It’s time for Louisiana not only to ban legally race-conscious practices in programming and personnel actions in the state’s higher education institutions, but to go beyond that to aid in understanding why.
Recently, the Louisiana State University Board of Supervisors voted to end practices such as requiring diversity statements for hiring and review programs for whether these privilege race-conscious activities and to institute a policy of neutrality in institutional communications on issues of the day. Some, like LSU’s Baton Rouge campus, have taken this a step further voluntarily by at least renaming, and presumably repurposing, academic offices and positions fundamentally tied to the diversity, equity, and inclusion concepts.
But it’s not enough. The three other systems since then have not done the same. Two will have their supervisors meet in December and the Southern University System’s supervisors met this past weekend; it didn’t address the topic and the other two don’t indicate that they will.
This is why it’s imperative that the Legislature pass a law that mandates what the LSU System did – and more. It should pass something close to SB 486 by Republican state Sen. Alan Seabaugh in the 2024 Regular Session. That bill also would have banned privileging or burdening through omission students on the basis of categories such as race and spending self-generated funds on those activities, making students submit ideological statements for admission or base that admission on those suspect characteristics, and in recruiting employees requiring the same, among other things.
That bill didn’t progress as systems promised they would take up the issue, of which to date only the LSU System has. And the bill should include something like the University of Georgia System Board of Regents tacked on when it recently promulgated regulations for its higher education institutions: mandatory instruction in key documents of the American polity, in this instance the Declaration of Independence, the United States Constitution and Bill of Rights, the Articles of Confederation, the Federalist Papers, the Gettysburg Address, the Emancipation Proclamation, and Martin Luther King, Jr.’s Letter from Birmingham Jail, as well as the Georgia Constitution and Bill of Rights, adding to an already-existing civics requirement.
At the higher level, this easily could be accomplished in the scheme of things through the general education requirements that the Board of Regents requires to receive a college degree, which requires that students complete coursework in the social sciences and humanities. Those requirements could be altered to require taking a course in American Government or U.S. History that would cover this material.
This change would address a growing civics illiteracy noted over the past several years. One of the latest studies of the topic discovered that more than 70 percent of Americans fail a basic civic literacy quiz on topics like the three branches of government, the number of Supreme Court justices, and other basic functions of our democracy. Just half were able to correctly name the branch of government where bills become laws. This is despite that overwhelmingly Americans believe such knowledge is vital to the nation’s success even as higher education does an inadequate job of preparation on this subject.

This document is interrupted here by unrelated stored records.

Calculated properties

Formula & System & Functional & Remark & Result \\
\hline
hydrogen interstitial near the heterointerface of an amorphous HfO2 film on amorphous Al2O3 & 1.9 Å from interface 2 in a-Al2O3, bonded to 1 O for q = +1 and to 2 Hf for q = -1 & hybrid DFT (HSE06) & one site in one model; the H stays a proton, with its electrons on the stack's own atoms & net spin moment of the cell at charge 0 1 μ_B; nearest-neighbour distance of the H atom (H–O), q = 0 0.964 Å; net atomic charge on the H atom from IAO population analysis, charge state 0 0.40 e; largest local magnetic moment by Hirshfeld analysis, on Hf, charge state 0 0.30 μ_B \\
methylated amorphous SiO2 (a model of SiOCH), with 2.8 Si-CH3 and 1.4 OH per nm² & MoCl5 adsorbed on a full inhibitor layer of bis(dimethylamino)dimethylsilane (bound by SiMe2(NMe2)2 + H* → SiC4H12N* + C2H7N; 0.7 per nm²), 1.45 nm² cell & transition-state theory on optB88-vdW//r2SCAN+rVV10 & not checked against measurements; one patch of a glass that a learned potential made; the adsorbed precursor is ionized, so this holds only at about one per cell; the slab may have a lower form; with estimated vibrations & Arrhenius activation energy for molecular desorption (400 °C) 0.89 eV; base-10 logarithm of the rate constant for desorption of the intact molecule in s⁻¹ at 250 °C 8.0; base-10 logarithm of the rate constant for desorption of the intact molecule in s⁻¹ at 400 °C 9.9; base-10 logarithm of the rate constant for desorption of the intact molecule in s⁻¹ at 550 °C 11.1 \\
adsorbate-free CoSi2(111) cut to expose an intact Si-Co-Si sandwich layer & F atom (bonded to Si; one of 2 alike) of intact adsorbed SiF2, at a coverage of 0.91/nm² & PBEsol ΔSCF on r2SCAN+rVV10 geometries & not checked against measurements & F 1s XPS chemical shift referenced to F bonded to Si in the free SiF2 molecule after addition of the adsorbate-free surface's work function -2.33 eV \\
amorphous phase of HfSiO4 & reaction Si-O + H2O → Si-OH + H-O of one molecule with one Si-O bond, attack at the Si of one SiO4 unit, 1.68 Å bond picked for low final-state energy, leaving O shared by 2 Si with a bridging angle of 130° & transition-state theory on r2SCAN+rVV10 & not checked against measurements; a learned potential made the glass; other bonds change too; may be several orders of magnitude too high; the search is unsure in glasses with a metal; no tunnelling or back reaction & log₁₀ of the pseudo-first-order rate constant per bond in s⁻¹, in equilibrium with gas at 1 bar and 25 °C -38.8 \\
the gas-phase protolysis Rh(acac)(cod) + CH3OH → Rh(CH3O)(cod) + Hacac & Hacac: acetylacetone (enol), acac: acetylacetonate, cod: 1,5-cyclooctadiene & collision-limit rate theory on r2SCAN-D4//ωB97X-D3(BJ) & the same calculation in ωB97M-V missed its lab check on rates; no saddle was found, and the real rate may be far lower & log10 of an upper limit on the rate constant (cm³ molecule⁻¹ s⁻¹) at 100 °C in the high-pressure limit -25.5; log10 of an upper limit on the rate constant (cm³ molecule⁻¹ s⁻¹) at 200 °C in the high-pressure limit -21.8; log10 of an upper limit on the rate constant (cm³ molecule⁻¹ s⁻¹) at 300 °C in the high-pressure limit -19.3; log10 of an upper limit on the rate constant (cm³ molecule⁻¹ s⁻¹) at 400 °C in the high-pressure limit -17.6 \\
the gas-phase reaction Rh(C5Me5)(chd) + H2 → RhH(chd) + C5Me5H & chd: 1,3-cyclohexadiene & CCSD(T)//PBE0-D3(BJ) & not checked against measurements; the saddle lies below the separated products; oxidative addition wasn't searched & single-step enthalpy of the transition state relative to separated reactants at 298 K 190.1 kJ/mol \\
Ruddlesden-Popper Sr2TiO4 & (001) film at +2% biaxial strain, space group I4/mmm & r2SCAN+rVV10 & not checked against measurements & effective coordination number (ECoN) of Ti 6; largest deviation of Ti from its ideal lattice site 0.00 Å; largest deviation of O from its ideal lattice site 0.04 Å \\
gaseous BiH & name: bismuth monohydride & ωB97M-V//ωB97X-D3(BJ) & - & Bi 6p weight in the hole orbital created by vertical ionization 99 %; root-mean-square (RMS) radius of the orbital from which the electron is removed in vertical ionization 1.7 Å \\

Georgia is among several states whose higher education authorities require this (in fact, LSU President William Tate IV implemented that effort at the University of South Carolina). Louisiana should become part of this crowd, which could happen through regulation by the Regents but would become reality with certainty if the Legislature made this law. Removing the noxious emphasis on DEI that creates preferences and inequality is just the other side of the coin to a study and explication of founding principles of the U.S. that stand in direct contrast to the flawed premises of DEI, which Louisiana higher education must do.